Encyclopedia of Multimedia Technology and Networking, Second Edition
The principle of social rationality as was stated by Hogg and Jennings (1997, p. 61) is, “If a socially rational agent can perform an action whose joint benefit is greater than its joint loss, then it may select that action.”
Published in Chapter:
Contract Negotiation in E-Marketplaces
Larbi Esmahi (Athabasca University, Canada) and Elarbi Badidi (United Arab Emirates University, UAE)

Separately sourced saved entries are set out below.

First-principles data

Measurements on NbBO4 (I41/amd) find a volume of 8.81 Å³/atom (diffraction). Within first-order quasi-harmonic phonons in HSE06 (with r2SCAN's k-mesh correction), schiavinatoite (NbBO4) is found to have a V(300 K) from first-order QHA with HSE06 of 8.85 A^3/atom, a fraction of the positive contribution to thermal expansion canceled by modes with negative Grüneisen parameters at 300 K (HSE06) of 2 %, a lattice thermal expansion coefficient (1/a)(da/dT) at 300 K using HSE06 of 3.6 ppm/°C, a thermal expansion coefficient along the b axis at 300 K (HSE06) of 3.6 ppm/°C, a HSE06 α_c at 300 K of 2.5 ppm/°C and a minimum linear thermal expansion coefficient over all directions at 300 K (HSE06) of 2.5 ppm/°C.
Within hybrid HSE06, at 300 K with vibrations, quaternary Heusler TiVCrAl is found to have a V(300 K) from first-order QHA with HSE06 of 15.42 A^3/atom.
PrTaO4 [C2/c] was studied in first-order quasi-harmonic phonons in HSE06 (with r2SCAN's k-mesh correction), where its V(300 K) from first-order QHA with HSE06 equals 13.66 A^3/atom and its fraction of the positive contribution to thermal expansion canceled by modes with negative Grüneisen parameters at 300 K (HSE06) equals 0.00 %.
Within first-order quasi-harmonic phonons in HSE06 (with r2SCAN's k-mesh correction), GaSiPN4 [R-3] is found to have a V(300 K) from first-order QHA with HSE06 of 10.83 A^3/atom, a fraction of the positive contribution to thermal expansion canceled by modes with negative Grüneisen parameters at 300 K (HSE06) of 11 %, a lattice thermal expansion coefficient (1/a)(da/dT) at 300 K using HSE06 of 0.9 ppm/°C, a thermal expansion coefficient along the b axis at 300 K (HSE06) of 0.9 ppm/°C, a HSE06 α_c at 300 K of 2.4 ppm/°C and a minimum linear thermal expansion coefficient over all directions at 300 K (HSE06) of 0.9 ppm/°C.
GeSi2N4 [P21/m] was studied in first-order quasi-harmonic phonons in HSE06 (with r2SCAN's k-mesh correction), where its V(300 K) from first-order QHA with HSE06 equals 11.06 A^3/atom and its fraction of the positive contribution to thermal expansion canceled by modes with negative Grüneisen parameters at 300 K (HSE06) equals 24 %.
ordered Hf0.875Zr0.125O2 [P-1] was studied in first-order quasi-harmonic phonons in HSE06 (with r2SCAN's k-mesh correction), where its V(300 K) from first-order QHA with HSE06 equals 11.68 A^3/atom and its fraction of the positive contribution to thermal expansion canceled by modes with negative Grüneisen parameters at 300 K (HSE06) equals 1 %.
Within first-order quasi-harmonic phonons in HSE06 (with r2SCAN's k-mesh correction), Mg4V6N12Te [I-43m] is found to have a V(300 K) from first-order QHA with HSE06 of 15.50 A^3/atom and a fraction of the positive contribution to thermal expansion canceled by modes with negative Grüneisen parameters at 300 K (HSE06) of 20 %.
Within first-order quasi-harmonic phonons in HSE06 (with r2SCAN's k-mesh correction), spinel ZnCo2O4 is found to have a V(300 K) from first-order QHA with HSE06 of 9.41 A^3/atom and a fraction of the positive contribution to thermal expansion canceled by modes with negative Grüneisen parameters at 300 K (HSE06) of 0.00 %.
Within first-order quasi-harmonic phonons in HSE06 (with r2SCAN's k-mesh correction), PON [I41/a] is found to have a V(300 K) from first-order QHA with HSE06 of 16.54 A^3/atom and a fraction of the positive contribution to thermal expansion canceled by modes with negative Grüneisen parameters at 300 K (HSE06) of 24 %.
Measurements on CuScO2 (R-3m) find a volume of 12.75 Å³/atom (diffraction). 3R-CuScO2 was studied in first-order quasi-harmonic phonons in HSE06 (with r2SCAN's k-mesh correction), where its V(300 K) from first-order QHA with HSE06 equals 12.89 A^3/atom and its fraction of the positive contribution to thermal expansion canceled by modes with negative Grüneisen parameters at 300 K (HSE06) equals 19 %.
ordered Mg0.8Cd0.2S [I4/m] was studied in first-order quasi-harmonic phonons in HSE06 (with r2SCAN's k-mesh correction), where its V(300 K) from first-order QHA with HSE06 equals 18.46 A^3/atom and its fraction of the positive contribution to thermal expansion canceled by modes with negative Grüneisen parameters at 300 K (HSE06) equals 0.00 %.
GaGePN4 [R3] was studied in first-order quasi-harmonic phonons in HSE06 (with r2SCAN's k-mesh correction), where its V(300 K) from first-order QHA with HSE06 equals 11.51 A^3/atom, its fraction of the positive contribution to thermal expansion canceled by modes with negative Grüneisen parameters at 300 K (HSE06) equals 9 %, its lattice thermal expansion coefficient (1/a)(da/dT) at 300 K using HSE06 equals 1.4 ppm/°C, its thermal expansion coefficient along the b axis at 300 K (HSE06) equals 1.4 ppm/°C, its HSE06 α_c at 300 K equals 2.1 ppm/°C and its minimum linear thermal expansion coefficient over all directions at 300 K (HSE06) equals 1.4 ppm/°C.
Experimentally, Ta2Ni (I4/mcm) has a volume of 15.55 Å³/atom (diffraction). CuAl2-type Ta2Ni was studied in first-order quasi-harmonic phonons in HSE06 (with r2SCAN's k-mesh correction), where its V(300 K) from first-order QHA with HSE06 equals 15.55 A^3/atom and its fraction of the positive contribution to thermal expansion canceled by modes with negative Grüneisen parameters at 300 K (HSE06) equals 0.00 %.
Experimentally, Si2ON2 (Cmc21) has a volume of 11.70 Å³/atom (diffraction). Within first-order quasi-harmonic phonons in HSE06 (with r2SCAN's k-mesh correction), Si2ON2 [Cmc21] is found to have a V(300 K) from first-order QHA with HSE06 of 11.97 A^3/atom and a fraction of the positive contribution to thermal expansion canceled by modes with negative Grüneisen parameters at 300 K (HSE06) of 47 %.
Si3PON5 [P21] was studied in first-order quasi-harmonic phonons in HSE06 (with r2SCAN's k-mesh correction), where its V(300 K) from first-order QHA with HSE06 equals 11.62 A^3/atom and its fraction of the positive contribution to thermal expansion canceled by modes with negative Grüneisen parameters at 300 K (HSE06) equals 31 %.
Measurements on Be2SiO4 (R-3) find a volume of 8.85 Å³/atom (diffraction). phenacite (Be2SiO4) was studied in first-order quasi-harmonic phonons in HSE06 (with r2SCAN's k-mesh correction), where its V(300 K) from first-order QHA with HSE06 equals 8.88 A^3/atom and its fraction of the positive contribution to thermal expansion canceled by modes with negative Grüneisen parameters at 300 K (HSE06) equals 4 %.
Within first-order quasi-harmonic phonons in HSE06 (with r2SCAN's k-mesh correction), ScSbO4 [Cmmm] is found to have a V(300 K) from first-order QHA with HSE06 of 11.90 A^3/atom and a fraction of the positive contribution to thermal expansion canceled by modes with negative Grüneisen parameters at 300 K (HSE06) of 10 %.
Within first-order quasi-harmonic phonons in HSE06 (with r2SCAN's k-mesh correction), ordered In0.2Al0.8N [Cmc21] is found to have a V(300 K) from first-order QHA with HSE06 of 11.32 A^3/atom and a fraction of the positive contribution to thermal expansion canceled by modes with negative Grüneisen parameters at 300 K (HSE06) of 1 %.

DOI: 10.4018/978-1-60566-014-1.ch037
Abstract
The advancement in distributed and intelligent computing has facilitated the use of software agents for implementing e-services; most electronic market places offer their customers virtual agents that can do their bidding (i.e., eBay, onSale). E-transactions via shopping agents constitute a promising opportunity in the e-markets (Chen, Vahidov, & Kersten, 2004). It becomes relevant what kind of information and what kinds of bargain policies are used both by agents and by the market place. There are several steps for building e-business: (1) attracting the customer, (2) knowing how they buy, (3) making transactions, (4) perfecting orders, (5) giving effective customer service, (6) offering customers recourse for problems such as breakage or returns, and (7) providing a rapid conclusion such as electronic payment. In the distributed e-market paradigm, these functions are abstracted via agents representing both contractual parts. In recent years, many researchers in intelligent agents’ domain have focused on the design of market architectures for electronic commerce (Fikes, Engelmore, Farquhar, & Pratt, 1995; Schoop & Quix, 2001; Zwass, 1999), and on protocols governing the interaction of rational agents engaged in such transactions (Hogg & Jennings, 1997; Kersten & Lai, 2005). While providing support for direct agent interaction, existing architectures for multiagent virtual markets usually lack explicit facilities for handling negotiation protocols, since they do not provide such protocols as an integrated part of the framework. In this article we will discuss the problem of contract negotiation in e-marketplaces. In the next section, we will present related models commonly used to implement negotiation in e-markets, game theory models, auction models, and contract-net protocols. Then the following section continues with the presentation of a negotiation protocol based on dependency relations. We then present a negotiation strategy based on risk evaluation. The conclusion summarizes the article and paves the further way concerning the truth in the negotiation strategy and the use of temporal aspects on commitments and executions of contracts.